Thursday, September 29, 2016

Mission and Globalization, Then and Now

Today's post is by UM & Global blogmaster Dr. David W. Scott, Director of Mission Theology at the General Board of Global Ministries. The opinions and analysis expressed here are Dr. Scott's own and do not reflect in any way the official position of Global Ministries.

I was reading an article in the current issue of New World Outlook, the magazine of UMC Global Ministries, written by Josh Van, a Global Ministries missionary in Malaysia. My recent book, Mission as Globalization: Methodists in Southeast Asia at the Turn of the Twentieth Century, examines the beginning of Methodism in Malaysia, and as I read Josh Van’s article, I was struck by the number of similarities between the beginning of the mission 130 years ago and his work now.

1. Collaboration between different branches of Methodism – Methodism in Malaysia started as a part of the American Methodist Episcopal Church, but it also had members and ministers from the British Wesleyan Methodist Church and the American Methodist Episcopal Church, South. Today, Van’s work reflects a cooperation between the Methodist Church in Malaysia and The United Methodist Church.

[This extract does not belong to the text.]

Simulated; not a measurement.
{"formula": "Ni6SbSe2", "space_group": "I4mm", "property": "orbital make-up of the electronic states", "method": {"name": "r²SCAN, with Löwdin's projections of the states", "program": "our DFT code", "known_error": "In our tests on 61 crystals, our DFT code and VASP agreed within 0.05 eV on a centre and 1 point on a share nine times in ten, but another choice of orbitals often changes a share by 10 to 60% of itself, and typically moves a centre by 0.1 eV, or by 0.3 for an early metal's d and 0.7 for a metal's p."}, "notes": ["Our DFT code projects the states on free atoms' orbitals, made orthogonal by Löwdin's method, and our own script averages over energy, so counts and shares are approximate.", "A shell's centre is the mean energy of the middle 80% of its filled states, over all its element's atoms, and its marks are the means around their 10% and 90% points. Its count includes its share of the bonds, so a formally empty shell has one too.", "Energies are from the Fermi level, and states are counted down to −12 eV, or −17 for Sb 5s, Sb 5p and Se 4p. A shell may have gaps between its marks, so its centre is a mean and needn't be a level. Weight in a distant band can pull a mark far out, and the centre too.", "Densities of states are of both spins, and are converged to about 5%, except beside narrow peaks and in dips. Those at the Fermi level are averaged over about 0.1 eV, so beside a steep edge they take in its tail.", "The rest of the states lies in shells that aren't named, such as most elements' outer s, or in no orbital, as between the atoms. Most metals' empty p shells aren't projected on, so their neighbours' counts and shares take in part of that weight.", "These states are calculated without spin–orbit coupling, which would split Sb 5p and Se 4p."], "caution": "The crystal's structure or ground state is in some doubt; see the notes after the results.", "structure": {"cell": {"a": 3.686, "c": 18.436}, "sites": [["Ni", "2a", 0, 0, 0], ["Ni", "2a", 0, 0, 0.3], ["Ni", "4b", 0, 0.5, 0.0992], ["Ni", "4b", 0, 0.5, 0.3991], ["Sb", "2a", 0, 0, 0.498], ["Se", "2a", 0, 0, 0.176], ["Se", "2a", 0, 0, 0.8158]], "relaxed_in": "r²SCAN", "starting_structure": "a calculated one, made by putting other elements into a structure from the Materials Project or the Crystallography Open Database and relaxing it with the learned potential PET-OMat"}, "values": {"filled_shells": {"Ni 3d": {"electrons_per_atom": 8.9, "centre_eV": -2.04, "lower_mark_eV": -4.1, "upper_mark_eV": -0.8}, "Sb 5s": {"electrons_per_atom": 1.6, "centre_eV": -11.34, "lower_mark_eV": -12.7, "upper_mark_eV": -5.6}, "Sb 5p": {"electrons_per_atom": 3.6, "centre_eV": -5.54, "lower_mark_eV": -7.6, "upper_mark_eV": -2.6}, "Se 4p": {"electrons_per_atom": 4.5, "centre_eV": -5.12, "lower_mark_eV": -7.1, "upper_mark_eV": -1.7}}, "states_at_the_fermi_level_per_eV_per_atom": 0.6, "mean_states_per_eV_per_atom_in_ranges_from_the_fermi_level": {"−1.5 to 0 eV": 1.41, "−0.3 to 0 eV": 0.63, "0 to 0.3 eV": 0.79, "0 to 1.5 eV": 0.46}, "shares_at_the_fermi_level_percent": {"Ni 3d": 72, "Se 4p": 15, "Sb 5p": 6, "Sb 5s": 1, "the rest": 6}, "states_at_the_fermi_level_per_eV_per_atom_of_its_element": {"Ni 3d": 0.65, "Sb 5s": 0.032, "Sb 5p": 0.32, "Se 4p": 0.41}}, "ground_state": {"method": "r²SCAN", "program": "our DFT code", "energy_above_hull_meV_per_atom": 48, "magnetic_order": "ferromagnetic", "kind_of_order_is_decided_in_this_method": false}, "notes_on_the_results": {"notes": ["Within 1.5 eV of the Fermi level the density of states, per eV and atom and averaged over about 0.1 eV, is highest (2.46) at the lower end of that range. Within 1.5 eV of the Fermi level it is lowest (0.15) at +1.40 eV.", "The remaining notes are on the crystal's structure and ground state.", "The magnetic order is undecided, since the lowest states are too close to rank with confidence. DFT often gives a metal weak moments that the real one lacks, so this one's may not be real."]}, "run_times": {"this_property": ["Our DFT code, r²SCAN single point with density of states (9 atoms, 10×10×10 k-mesh, 18×18×18 k-mesh for the density of states, spin-polarised): 3.2 min on 16 vCPUs (AMD EPYC)."]}}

2. Missionaries with diverse national backgrounds – Early missionaries to Malaysia came from the US, certainly, but also from India, Sri Lanka, China, Australia, Germany, and Sweden. Van is an American citizen but also lived in Vietnam for good portions of his life, giving him an international background too.

3. Mission to migrants – Early Methodism in Malaysia grew among the Chinese, Indian, and European migrants to the area. Today, Van is working with a new migrant group – the Vietnamese – but the significance of mission with migrants continues. Both among the early migrants and the Vietnamese in Malaysia now, the majority of migrants are (were) short-term migrants, who travel(ed) to make money for a limited term and then intend(ed) to return to their homes.

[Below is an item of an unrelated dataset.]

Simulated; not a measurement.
{"formula": "Ti2NbSb2", "space_group": "Cmc2_1", "property": "orbital make-up of the electronic states", "method": {"name": "r²SCAN, with Löwdin's projections of the states", "program": "our DFT code", "known_error": "In our tests on 61 crystals, our DFT code and VASP agreed within 0.05 eV on a centre and 1 point on a share nine times in ten, but another choice of orbitals often changes a share by 10 to 60% of itself, and typically moves a centre by 0.1 eV, or by 0.3 for an early metal's d and 0.7 for a metal's p."}, "notes": ["Our DFT code projects the states on free atoms' orbitals, made orthogonal by Löwdin's method, and our own script averages over energy, so counts and shares are approximate.", "A shell's centre is the mean energy of the middle 80% of its filled states, over all its element's atoms, and its marks are the means around their 10% and 90% points. Its count includes its share of the bonds, so a formally empty shell has one too.", "Energies are from the Fermi level, and states are counted down to −17 eV. A shell may have gaps between its marks, so its centre is a mean and needn't be a level. Weight in a distant band can pull a mark far out, and the centre too.", "Densities of states are of both spins, and are converged to about 5%, except beside narrow peaks and in dips. Those at the Fermi level are averaged over about 0.1 eV, so beside a steep edge they take in its tail.", "The rest of the states lies in shells that aren't named, such as most elements' outer s, or in no orbital, as between the atoms. Most metals' empty p shells aren't projected on, so their neighbours' counts and shares take in part of that weight.", "These states are calculated without spin–orbit coupling, which would split Sb 5p."], "caution": "The crystal's structure or ground state is in some doubt; see the notes after the results.", "values": {"filled_shells": {"Ti 3d": {"electrons_per_atom": 3.0, "centre_eV": -1.79, "lower_mark_eV": -4.9, "upper_mark_eV": -0.3}, "Nb 4d": {"electrons_per_atom": 4.5, "centre_eV": -1.9, "lower_mark_eV": -5.2, "upper_mark_eV": -0.6}, "Sb 5s": {"electrons_per_atom": 1.5, "centre_eV": -10.25, "lower_mark_eV": -11.2, "upper_mark_eV": -8.1}, "Sb 5p": {"electrons_per_atom": 3.7, "centre_eV": -3.63, "lower_mark_eV": -5.4, "upper_mark_eV": -1.9}}, "states_at_the_fermi_level_per_eV_per_atom": 0.79, "mean_states_per_eV_per_atom_in_ranges_from_the_fermi_level": {"−1.5 to 0 eV": 0.83, "−0.3 to 0 eV": 0.62, "0 to 0.3 eV": 1.0, "0 to 1.5 eV": 1.09}, "shares_at_the_fermi_level_percent": {"Ti 3d": 66, "Nb 4d": 21, "Sb 5p": 7, "Sb 5s": 1, "the rest": 5}, "states_at_the_fermi_level_per_eV_per_atom_of_its_element": {"Ti 3d": 1.31, "Nb 4d": 0.83, "Sb 5s": 0.012, "Sb 5p": 0.14}}, "structure": {"cell": {"a": 3.968, "b": 15.127, "c": 6.77}, "sites": [["Ti", "4a", 0, 0.0268, 0], ["Ti", "4a", 0, 0.1726, 0.3449], ["Nb", "4a", 0, 0.3662, 0.1613], ["Sb", "4a", 0, 0.2036, 0.9319], ["Sb", "4a", 0, 0.4518, 0.7783]], "relaxed_in": "r²SCAN", "starting_structure": "a calculated one from the Alexandria database"}, "ground_state": {"method": "r²SCAN", "program": "our DFT code", "energy_above_hull_meV_per_atom": 91, "magnetic_order": "antiferromagnetic", "kind_of_order_is_decided_in_this_method": false}, "notes_on_the_results": {"notes": ["Within 1.5 eV of the Fermi level the density of states, per eV and atom and averaged over about 0.1 eV, is highest (1.76) at +1.30 eV. Within 1.5 eV of the Fermi level it is lowest (0.35) at −0.35 eV.", "The remaining notes are on the crystal's structure and ground state.", "The magnetic order is undecided, since the lowest states are too close to rank with confidence. Only some starts reach its moments, and DFT often gives such a metal moments that the real one lacks, so this one's may not be real."]}, "run_times": {"this_property": ["Our DFT code, r²SCAN single point with density of states (20 atoms, 150 k-points, 810-point k-mesh for the density of states, spin-polarised): 9.4 min on 16 vCPUs (AMD EPYC)."]}}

4. Evangelists with ethnic ties to the population – While Western missionaries served important roles in early Methodism in Malaysia, the mission would not have succeeded were it not for the hard work of Chinese and Tamil evangelists and ministers who shared an ethnic background with those with whom they were ministering. Similarly, Van’s Vietnamese ethnicity provides a vital point of contact with those with whom he works.

5. Effects of global capitalism – Many who were attracted to early Methodism in Malaysia were working hard as physical laborers in exploitative businesses tied to the newly booming international capitalism in the area and who were longing for something better. Van does work among a similar group – people who are working hard for businesses tied to international capitalist enterprises but who hope for something more.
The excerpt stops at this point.